Racial Discrimination

In what decision did the White Court strike down a residential segregation law?

The White Court unanimously ruled in Buchanan v. Warley (1917) that white real estate agent Charles H. Buchanan could sell a house to William Warley, the African American head of Louisville’s NAACP branch and the editor of the Louisville News. The suit provided a test case for challenging the constitutionality of Louisville’s residential segregation law, which prohibited the sale of homes to blacks on white blocks and vice versa. (A test case is one in which litigants plan to challenge a law they believe is unconstitutional.) The two men challenged the ordinance as a violation of the Fourteenth Amendment. The city had passed the ordinance to ensure racial harmony, keep the public peace, maintain racial purity, and avoid the deterioration of white-owned neighborhoods.

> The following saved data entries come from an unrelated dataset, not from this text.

First-principles data

r2SCAN meta-GGA run on Cu3SbSe4 [I-42m] finished: magnetic moment = 0.0 μB per atom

Simulation summary

* Ga<sub>2</sub>Al<sub>2</sub>As<sub>3</sub>Sb in Cm, neutral point defect V<sub>Ga</sub> (site 1 of 4), 48-atom host supercell: PBEsol (remark: doubtful: the moment doesn't fit the electron count, so bands are partly filled on this k-mesh) total magnetization of the cell 0.585 μB, largest local spin magnetic moment μ<sub>spin</sub> 0.076 μB
* GdNiBi in F-43m, neutral O interstitial, 24-atom cell: SOGGA total magnetization of the cell 56 μB, largest local spin magnetic moment μ<sub>spin</sub> 6.813 μB
* α-cristobalite GeO<sub>2</sub>, point defect Rh<sub>Ge</sub>, 1 out of 8: PBEsol total magnetization of the cell 1 μB, largest local spin magnetic moment μ<sub>spin</sub> 0.609 μB
* beta-FeSi<sub>2</sub>, point defect Zn<sub>Si</sub> (site 1 of 2), 1 out of 16: PBEsol (remark: doubtful) total magnetization of the cell 0.449 μB, largest local spin magnetic moment μ<sub>spin</sub> 0.233 μB
* BaFe2P2O8 in R-3, Sb substituting for P, 1 in 8: PBEsol total magnetization of the cell 32 μB, largest local spin magnetic moment μ<sub>spin</sub> 3.487 μB
* Sc<sub>2</sub>Mn<sub>2</sub>O<sub>7</sub> in Fd-3m, point defect Re<sub>Mn</sub>, 1 out of 8: r²SCAN total magnetization of the cell 24 μB, largest local spin magnetic moment μ<sub>spin</sub> 2.771 μB
* ScInAl<sub>2</sub>N<sub>4</sub> in Pmm2, neutral point defect V<sub>In</sub>, 32-atom host supercell: WC (remark: doubtful) total magnetization of the cell 0.276 μB, largest local spin magnetic moment μ<sub>spin</sub> 0.018 μB
* stannite Cu<sub>2</sub>CoSnS<sub>4</sub>, point defect Pb<sub>Cu</sub>, 1 out of 8: r²SCAN (remark: doubtful) total magnetization of the cell 0.003 μB, largest local spin magnetic moment μ<sub>spin</sub> 2.242 μB
* Al<sub>6</sub>P<sub>3</sub>As<sub>2</sub>Sb in Pm, point defect Pb<sub>Al</sub> (site 6 of 6), 1 out of 12: r²SCAN (remark: doubtful) total magnetization of the cell 0.334 μB, largest local spin magnetic moment μ<sub>spin</sub> 0.040 μB
* LaCu<sub>2</sub>BiO<sub>2</sub>Se<sub>2</sub> in P4mm, point defect As<sub>Se</sub> (site 2 of 2), 1 out of 8: PBEsol (remark: doubtful) total magnetization of the cell 0.307 μB, largest local spin magnetic moment μ<sub>spin</sub> 0.035 μB
* double perovskite Cs<sub>2</sub>NaCeCl<sub>6</sub>, point defect Rb<sub>Cs</sub>, 1 out of 8: r²SCAN total magnetization of the cell 4 μB, largest local spin magnetic moment μ<sub>spin</sub> 0.989 μB
* HfZrVS<sub>6</sub>, point defect In<sub>V</sub> in a sheet, 1 out of 4: PBEsol total magnetization of the cell 2.007 μB, largest local spin magnetic moment μ<sub>spin</sub> 0.703 μB
* NaLi<sub>2</sub>BiBr<sub>6</sub> in R3, neutral point defect V<sub>Br</sub> (site 2 of 2), 40-atom host supercell: TASK total magnetization of the cell 0.996 μB, largest local spin magnetic moment μ<sub>spin</sub> 0.474 μB
* KNaPdSe<sub>2</sub> in Cmc2<sub>1</sub>, point defect Fe<sub>Pd</sub>, 1 out of 6: r2SCAN+rVV10 total magnetization of the cell 4 μB, largest local spin magnetic moment μ<sub>spin</sub> 3.462 μB
* Lu2Si2O7 in C2/m, Be substituting for Si, 1 in 6: r²SCAN total magnetization of the cell 2 μB, largest local spin magnetic moment μ<sub>spin</sub> 0.574 μB
* Ag<sub>3</sub>CuF<sub>8</sub> in R-3m, neutral point defect V<sub>F</sub> (2-fold site), 24-atom host supercell: PBEsol (remark: doubtful) total magnetization of the cell 0.238 μB, largest local spin magnetic moment μ<sub>spin</sub> 0.657 μB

The U.S. Supreme Court unanimously invalidated the ordinance, writing: “The Fourteenth Amendment and these statutes enacted in furtherance of its purpose operate to qualify and entitle a colored man to acquire property without state legislation discriminating against him solely because of color.” The Court recognized the problem of racial hostility but said the answer was not to deprive citizens of their constitutional rights. The Court also rejected the argument that the law was necessary to prevent the deterioration of white-owned property, noting that “property may be acquired by undesirable white neighbors or put to disagreeable though lawful uses with like results.”